● EXERCISE DETAILS
Exactly transcribe the line that holds "We ran EAM (force" and every remaining line of the records, up to and including the final one, with nothing else.

----

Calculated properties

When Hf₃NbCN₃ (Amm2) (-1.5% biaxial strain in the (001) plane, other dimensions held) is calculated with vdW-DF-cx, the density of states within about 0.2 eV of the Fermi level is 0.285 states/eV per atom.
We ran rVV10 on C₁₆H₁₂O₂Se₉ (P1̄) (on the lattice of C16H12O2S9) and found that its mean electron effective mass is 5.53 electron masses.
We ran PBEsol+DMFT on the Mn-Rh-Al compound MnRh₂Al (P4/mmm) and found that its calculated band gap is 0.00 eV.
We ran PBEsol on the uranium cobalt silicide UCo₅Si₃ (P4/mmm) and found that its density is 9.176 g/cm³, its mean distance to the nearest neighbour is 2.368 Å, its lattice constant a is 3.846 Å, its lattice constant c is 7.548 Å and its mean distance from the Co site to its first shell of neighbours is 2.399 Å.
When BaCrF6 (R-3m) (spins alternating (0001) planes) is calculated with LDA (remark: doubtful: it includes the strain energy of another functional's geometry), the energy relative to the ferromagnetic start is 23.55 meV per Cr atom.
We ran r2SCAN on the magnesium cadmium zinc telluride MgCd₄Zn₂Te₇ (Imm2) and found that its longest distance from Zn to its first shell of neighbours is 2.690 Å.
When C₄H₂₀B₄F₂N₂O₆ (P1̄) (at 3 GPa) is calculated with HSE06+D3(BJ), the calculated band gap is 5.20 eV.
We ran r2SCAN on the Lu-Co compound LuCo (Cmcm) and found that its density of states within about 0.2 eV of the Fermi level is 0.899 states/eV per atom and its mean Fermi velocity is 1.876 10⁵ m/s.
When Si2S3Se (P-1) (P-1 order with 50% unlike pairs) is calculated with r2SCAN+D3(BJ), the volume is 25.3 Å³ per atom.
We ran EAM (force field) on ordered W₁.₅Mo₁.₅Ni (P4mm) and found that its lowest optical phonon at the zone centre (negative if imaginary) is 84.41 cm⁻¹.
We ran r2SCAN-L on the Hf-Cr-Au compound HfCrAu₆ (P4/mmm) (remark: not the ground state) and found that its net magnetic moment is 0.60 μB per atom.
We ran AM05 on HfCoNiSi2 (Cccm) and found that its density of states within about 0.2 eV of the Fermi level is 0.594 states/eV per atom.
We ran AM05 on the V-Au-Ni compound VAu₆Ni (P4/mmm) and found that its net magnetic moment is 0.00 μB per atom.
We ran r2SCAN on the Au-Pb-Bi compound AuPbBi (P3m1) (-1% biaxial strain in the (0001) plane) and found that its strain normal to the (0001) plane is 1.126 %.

----

● ANSWER BOX
We ran EAM (force field) on ordered W₁.₅Mo₁.₅Ni (P4mm) and found that its lowest optical phonon at the zone centre (negative if imaginary) is 84.41 cm⁻¹.
We ran r2SCAN-L on the Hf-Cr-Au compound HfCrAu₆ (P4/mmm) (remark: not the ground state) and found that its net magnetic moment is 0.60 μB per atom.
We ran AM05 on HfCoNiSi2 (Cccm) and found that its density of states within about 0.2 eV of the Fermi level is 0.594 states/eV per atom.
We ran AM05 on the V-Au-Ni compound VAu₆Ni (P4/mmm) and found that its net magnetic moment is 0.00 μB per atom.
We ran r2SCAN on the Au-Pb-Bi compound AuPbBi (P3m1) (-1% biaxial strain in the (0001) plane) and found that its strain normal to the (0001) plane is 1.126 %.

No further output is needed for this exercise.